Does the House want to change the rules for Question Period?

Debating the Calandra Rule
Aaron Wherry

House of Commons

At noon today, the House of Commons will turn its attention to the NDP’s proposal to implement a new rule for question period: specifically to empower the Speaker to cut off any response that is not relevant to the question asked. Debate will go through the afternoon, with a vote on the motion expected for tomorrow.

I’m told the Liberals will support the motion, but the government will not, presumably killing the motion unless some number of Conservative backbenchers decide to go their own way. (I don’t, at this point, have any insight into whether or not this will be considered any kind of free vote for Conservatives. Opposition motions are not to be confused with private members’ business: the latter might more generally be voted on freely, while the former generally involves party positions.) Government House leader Peter Van Loan will be up in the House at 12:30 p.m. to explain the government’s position.

Over the weekend, Gary Levy, former editor of Canadian Parliamentary Review, argued that the Speaker doesn’t need a new rule so much as he needs the courage to impose himself on the proceedings.

During a famous filibuster over the flag bill in the 1960s Speaker Alan Macnaughton used his discretion to split a motion into two parts and have two votes, thereby ending the filibuster. At the time, the Speaker did not have any authority under the rules to split motions but he did so under his general discretionary authority. What seems to be lacking among recent Speakers is not authority under the Standing Orders but the wisdom to understand their role and the courage to act.

Levy also drew a line he’d like to see enforced.

The problem is not that ministers sometimes obfuscate or are unwilling to answer certain questions. The real problem is the growing trend whereby ministers and parliamentary secretaries (who should not be answering at all but that is another issue) are answering questions by posing their own questions back on the Opposition. Ask Stephen Harper a question about electoral fraud and if you are an NDP member you get back a question about NDP constituency office spending. Ask him about the Senate scandal and if you are a Liberal you get back a question about sponsorship…

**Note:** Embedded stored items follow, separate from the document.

DFT results

| Compound | Space group | Case | Functional | Remark | Calculated band gap [eV] | measured |
|---|---|---|---|---|---|---|
| C15 LaNi2 | - | - | HSEsol | - | 0.0 | LaNi2 (phase not stated): band gap 0 eV (a metal, no gap) |
| GdPdGe | P-62m, #189 | - | r2SCAN meta-GGA | - | 0.0 | - |
| Ge2S3H2 | R-3 | -1.5% biaxial strain in the (0001) plane | evGW@r2SCAN | - | 5.1 | - |
| ZrTi3Se12 | Cm, #8 | +0.5% uniaxial strain along [100] | vdW-DF-cx | doubtful: the gap is so narrow that the bands may be crossed or inverted | 0.1 | - |
| NaAuCl4 | C2/c, #15 | - | DFT (PBEsol) | - | 1.7 | - |
| indium vanadate-V | - | -1% biaxial strain in the (100) plane | DFT (PBEsol) | - | 1.7 | - |
| Pt5Pd2Zn | I4/mmm, #139 | +2.4% biaxial strain in the (100) plane | HSE06 hybrid DFT | - | 0.0 | - |
| RhPd3 | Pmmn | - | HSE06 hybrid DFT | - | 0.0 | - |
| ZnAl2SnN4 | I-42m, #121 | - | DFT-LDA | - | 1.8 | - |
| cadmium tin phosphide | P-4m2, #115 | - | HSE06 hybrid DFT | - | 0.8 | CdSnP2 (chalcopyrite, I-42d): band gap 1.17 eV |
| YAu2GaAl | P4/nmm, #129 | -0.8% biaxial strain in the (001) plane | r2SCAN meta-GGA | - | 0.0 | - |
| MnCoNi14 | Amm2, #38 | - | HSE06 hybrid DFT | - | 0.0 | - |
| MnZn12 | Im-3, #204 | - | PBEsol+DMFT | - | 0.0 | - |
| Sn3Cd3SSe5 | P3m1, #156 | on the lattice of Pb3Cd3SSe5 | HSE06 hybrid DFT | - | 1.1 | - |
| Co6PdGe4 | P3m1 | - | HSE12 | - | 0.0 | - |
| La3PbN2 | I4/mmm, #139 | - | r2SCAN meta-GGA | - | 0.0 | - |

This trend of the government asking questions of the Opposition has been going on for years. It flies in the face of a basic convention whereby a government answers to the Opposition but not vice versa. Question period is not a two way street. A good Speaker could and should put an end to the government questioning the Opposition. A strong statement followed by an ejection or two would do the trick.

I think I’m with Gary on both those points. Were anything like the NDP motion to pass, it would be very interesting to see how Andrew Scheer applied the new rule—particularly whether he enforced it stringently enough to satisfy opposition MPs and observers.

For the sake of comparison, Radical Centrist goes through the standing orders of Australia and New Zealand respectively to review how questions and answers are dealt with by our Westminster cousins. New Zealand seems most stringent on this issue of relevancy.